> **Exercise passage**
%%
I can see that complex character of mine in Dry’s movements as an artist. Dry looks nothing like my person, who is nonbinary and wears their hair styled most dramatically and colored a brilliant turquoise. But I see them in his focus, his care, and in the unmitigated courage of his physical and emotional self expression. [4]

 

Peter Hamilton Dyer

I am old enough to have a small collection of vinyl LPs from the 1960s-80s. It includes a number of original cast and movie recordings of some Broadway plays of which I am particularly fond: Brigadoon, The King and I, The Music Man, Man of La Mancha, Oklahoma, and a few others. Besides adoring the music, I enjoy comparing the way different actors sing and interpret their characters via song. Darren McGavin in the 1964 Lincoln Center revival of The King and I gives Yul Brynner’s archetypal performance of the King a serious run for the money. [5] The onstage shows were staged when I was only a child, a child stuck in the Midwest no less, so I’ve never been able to compare the acting and, especially, the movement of actors playing the same role.

I’ve mentioned actor Peter Hamilton Dyer in a previous post in relation to listening and character development. Having seen the DVD of the 2012 production of Twelfth Night at the Shakespeare’s Globe theatre in which he played Feste the jester I was curious about how he used the instrument of his body in making Feste happen. [6] To do that I wanted to compare him to himself, as it were, to see how he did that in general. I found a showreel of him playing a modern and an early 20th century character—he does this curious angling of his shoulders in both (I must have a thing for shoulders(!). [7] But what really caught my eye, and which let me solidify my sense of one of the main characters in my WIP academic mystery, was a rehearsal video I came across  of Hamilton Dyer playing Turkish newspaper editor Can Dunbar journalist in the provocative drama #WeAreArrested staged by the Arcola Theatre in 2018.
%%
According to the passage on actors and movement, which part did Peter Hamilton Dyer play in the 2012 production of Twelfth Night?

> **Data segment**
%%
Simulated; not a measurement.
{"formula": "CaRuO3", "space_group": "Cmcm", "property": "phonon spectrum", "method": {"name": "harmonic phonons by finite displacements in r²SCAN", "program": "The DFT code for the forces and phonopy 4.13 for the interpolation, with our own scripts for the force constants and sums", "known_error": "In our tests of r²SCAN on magnetic insulators, mostly with a U, the highest optical frequency at Γ, without any longitudinal shift, was typically 1% from the measured one and at worst 35% (17 crystals), and the entropy, which lacks the spins' part, up to 22% too low (4)."}, "notes": ["The force constants are from frozen waves at 12 distinct wavevectors, on a superlattice that is at least 10 Å across. One 10.5 Å across wasn't run, since it might have passed our limits on one calculation's memory, time or number of runs.", "Its magnetic state has less symmetry than its space group, as has any distortion that comes with it, which can split modes, and where it makes two kinds of one named point, the softer is listed.", "The LO–TO splitting is from Born charges and ε∞ found by perturbation theory with PBEsol+U, on the crystal as relaxed in PBEsol+U, with a U of 3.5 eV on Ru, so the longitudinal modes and the highest frequency are less sure than the rest.", "The optical frequencies at Γ are without the shift of the longitudinal modes.", "The sums over the modes are given whether or not the crystal survives to each temperature, and leave out anharmonicity, thermal expansion and the spins' part.", "An instability between the calculated wavevectors could be missed, as could a weak one to a uniform strain.", "The Debye temperature is that of a Debye spectrum with the same mean frequency, and can lie far from the usual one, which rests on the sound waves.", "The dispersion's lines are in the reciprocal axes of the conventional cell, and run from Γ up to the wave that doubles the primitive cell. A point with * is interpolated, which is least sure for the lowest branches, and can make a real mode imaginary. At ζ = 0 the longitudinal modes have their shift for that direction. The moments make some equivalent directions unlike. Each line is only one of those, and its indices don't say which.", "Wavevectors q are in the reciprocal axes of the conventional cell. After ≡ comes the shortest equivalent one.", "The remaining notes are on the crystal's structure and ground state.", "r²SCAN can choose the wrong magnetic order, or give one to a crystal that really has none."], "caution": "The crystal's structure or ground state is in some doubt; see the notes after the results.", "structure": {"cell": {"a": 3.132, "b": 9.772, "c": 7.289}, "sites": [["Ca", "4c", 0, 0.2499, 0.25], ["Ru", "4a", 0, 0, 0], ["O", "4c", 0, 0.929, 0.25], ["O", "8f", 0, 0.3728, 0.5514]], "relaxed_in": "r²SCAN", "starting_structure": "a calculated one from the Alexandria database"}, "values": {"has_imaginary_modes": false, "highest_frequency_cm-1": 732, "optical_frequencies_at_gamma_cm-1": [117, 161, 168, 184, 195, 221, 240, 247, 268, 300, 314, 327, 340, 356, 393, 417, 424, 456, 471, 474, 503, 510, 512, 543, 563, 568, 728], "highest_longitudinal_frequency_at_gamma_cm-1": 732, "frequencies_at_zone_boundary_cm-1": {"q = (0, 0, 1/2)": [79, 79, 90, 90, 170, 170, 178, 178, 224, 224, 257, 257, 309, 309, 345, 345, 382, 382, 412, 412, 466, 466, 496, 496, 512, 512, 555, 555, 719, 719], "q = (1, 0, 0) ≡ (0, 1, 0)": [93, 103, 127, 139, 145, 163, 164, 168, 174, 246, 247, 293, 300, 302, 338, 348, 355, 417, 446, 461, 481, 484, 492, 497, 498, 526, 569, 578, 591, 723], "q = (1, 0, 1/2) ≡ (0, 1, 1/2)": [116, 116, 131, 131, 136, 136, 170, 170, 222, 222, 267, 267, 290, 290, 343, 343, 411, 411, 437, 437, 477, 477, 490, 490, 497, 497, 567, 567, 700, 700], "q = (1/2, 1/2, 0)": [152, 168, 180, 183, 194, 196, 232, 257, 273, 304, 305, 312, 315, 333, 351, 359, 370, 380, 414, 429, 445, 445, 469, 469, 489, 514, 527, 558, 560, 694], "q = (1/2, 1/2, 1/2)": [172, 172, 184, 184, 201, 201, 233, 233, 282, 282, 308, 308, 328, 328, 360, 360, 371, 371, 436, 436, 450, 450, 454, 454, 512, 512, 517, 517, 652, 652]}, "dispersion_cm-1": {"(ζ, 0, 0)": {"ζ = 0": [0, 0, 0, 117, 161, 168, 185, 195, 221, 240, 247, 268, 300, 314, 327, 340, 380, 393, 417, 424, 456, 471, 503, 510, 512, 543, 563, 568, 642, 728], "ζ = 1/2*": [152, 172, 175, 185, 193, 197, 233, 257, 273, 292, 306, 314, 320, 337, 352, 361, 377, 377, 411, 432, 434, 450, 469, 478, 481, 515, 519, 557, 567, 694], "ζ = 1": [93, 103, 127, 139, 145, 163, 164, 168, 174, 246, 247, 293, 300, 302, 338, 348, 355, 417, 446, 461, 481, 484, 492, 497, 498, 526, 569, 578, 591, 723]}, "(0, ζ, 0)": {"ζ = 0": [0, 0, 0, 117, 161, 168, 184, 195, 221, 240, 247, 300, 314, 327, 332, 340, 356, 397, 424, 456, 471, 474, 500, 503, 510, 512, 563, 568, 595, 728], "ζ = 1/2*": [61, 70, 104, 122, 153, 170, 175, 177, 183, 241, 269, 287, 306, 316, 339, 340, 355, 408, 432, 464, 466, 481, 492, 505, 510, 516, 569, 571, 594, 726], "ζ = 1": [93, 103, 127, 139, 145, 163, 164, 168, 174, 246, 247, 293, 300, 302, 338, 348, 355, 417, 446, 461, 481, 484, 492, 497, 498, 526, 569, 578, 591, 723]}, "(0, 0, ζ)": {"ζ = 0": [0, 0, 0, 117, 162, 168, 184, 200, 221, 240, 247, 268, 300, 314, 340, 356, 374, 393, 417, 424, 456, 474, 490, 503, 510, 512, 543, 563, 728, 732], "ζ = 1/4*": [41, 44, 91, 106, 135, 172, 183, 206, 221, 238, 241, 265, 303, 313, 341, 352, 375, 391, 412, 420, 459, 472, 492, 501, 511, 512, 547, 561, 723, 726], "ζ = 1/2": [79, 79, 90, 90, 170, 170, 178, 178, 224, 224, 257, 257, 309, 309, 345, 345, 382, 382, 412, 412, 466, 466, 496, 496, 512, 512, 555, 555, 719, 719]}}, "density_of_states": {"bin_width_cm-1": 40, "percent_of_modes": [0, 1, 2, 6, 12, 7, 7, 10, 8, 5, 10, 8, 9, 7, 2, 1, 1, 3, 0]}, "mean_frequency_cm-1": 356, "mean_frequency_by_element_cm-1": {"Ca": 224, "Ru": 248, "O": 436}, "debye_temperature_of_the_mean_frequency_K": 683, "widest_gap_cm-1": 0, "zero_point_energy_meV_per_atom": 66.2, "vibrational_free_energy_meV_per_atom": {"50 K": 66, "100 K": 65, "200 K": 58, "298 K": 44, "600 K": -36, "1000 K": -198}, "vibrational_entropy_J_per_K_mol_atoms": {"50 K": 0.5, "100 K": 3.1, "200 K": 10.5, "298 K": 17.4, "600 K": 32.5, "1000 K": 44.7}, "isochoric_heat_capacity_J_per_K_mol_atoms": {"50 K": 1.6, "100 K": 6.6, "200 K": 15.0, "298 K": 19.3, "600 K": 23.3, "1000 K": 24.3}, "isochoric_specific_heat_at_298_K_J_per_g_K": 0.509, "mean_on_site_force_constant_N_per_m": {"Ca": 130, "Ru": 456, "O": 195}, "rms_displacement_along_one_axis_at_298_K_Å": {"Ca": 0.073, "Ru": 0.052, "O": 0.071}, "rms_displacement_along_one_axis_at_0_K_Å": {"Ca": 0.046, "Ru": 0.029, "O": 0.053}, "rms_displacement_by_axis_at_298_K_Å": {"Ca": {"a": 0.065, "b": 0.074, "c": 0.08}, "Ru": {"a": 0.049, "b": 0.054, "c": 0.052}, "O": {"a": 0.069, "b": 0.073, "c": 0.069}}}, "measured": ["Measured: Debye temperature 607 K (polycrystal, calorimetric, low-temperature heat capacity)."], "ground_state": {"method": "r²SCAN", "program": "dft", "energy_above_hull_meV_per_atom": 0, "magnetic_order": "antiferromagnetic"}, "notes_on_the_results": {"notes": ["The zone's boundary is listed only where a wave doubles the cell. The softest mode there has 61% of its kinetic energy on Ru, 22% on O and 17% on Ca, and moves the atoms mostly along a.", "The spectrum has no gap wider than 6 cm⁻¹.", "The forces are those of its calculated antiferromagnetic order at 0 K.", "The remaining notes are on the crystal's structure and ground state.", "Without a U, the gap in r²SCAN of a compound with moments on an open d shell can be several times too narrow.", "The ground state leaves out spin–orbit coupling, which is strong on Ru, and can change or remove the moments, and with them the order and any gap."]}, "run_times": {"this_property": ["r²SCAN single point, 117 runs (spin-polarised): from 24 s (20 atoms, 288 k-points) to 5.7 min (40 atoms, 144 k-points) on 16 vCPUs, summing to 3.9 h.", "PBEsol+U single point, 4 runs (20 atoms, spin-polarised): from 8 s (24 k-points, light settings) to 13 s (40 k-points) on 4 vCPUs (AMD EPYC), summing to 41 s.", "PBEsol+U single point (20 atoms, 180 k-points, spin-polarised): 20 s on 16 vCPUs (AMD EPYC).", "PBEsol+U search for the lowest filling of the orbitals, 2 runs (20 atoms, 12 k-points, spin-polarised, light settings): 8 to 25 s each on 4 vCPUs (AMD EPYC).", "PBEsol+U relaxation (20 atoms, 40 k-points, spin-polarised, 6 steps): 16 s on 16 vCPUs (AMD EPYC).", "PBEsol+U single point with band energies, 3 runs (20 atoms, 180 k-points, spin-polarised): from 15 s (bands at 10 k-points) to 25 s (bands at 104 k-points) on 16 vCPUs (AMD EPYC), summing to 60 s.", "PBEsol+U DFPT permittivity and Born charges with their ground state (20 atoms, 120 k-points, 288-point k-mesh for the field's response in a reduced basis, spin-polarised): 5.2 min on 16 vCPUs (AMD EPYC).", "phonopy, phonon spectrum and thermal properties from given force constants (10 atoms): 3 s on 4 vCPUs (AMD EPYC).", "phonopy, phonon density of states from given force constants (10 atoms): 2 s on 4 vCPUs (AMD EPYC).", "phonopy, phonon dispersion from given force constants (10 atoms): 2 s on 4 vCPUs (AMD EPYC).", "Together these used 64 vCPU-hours."]}}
%%
> **Your response**
Feste the jester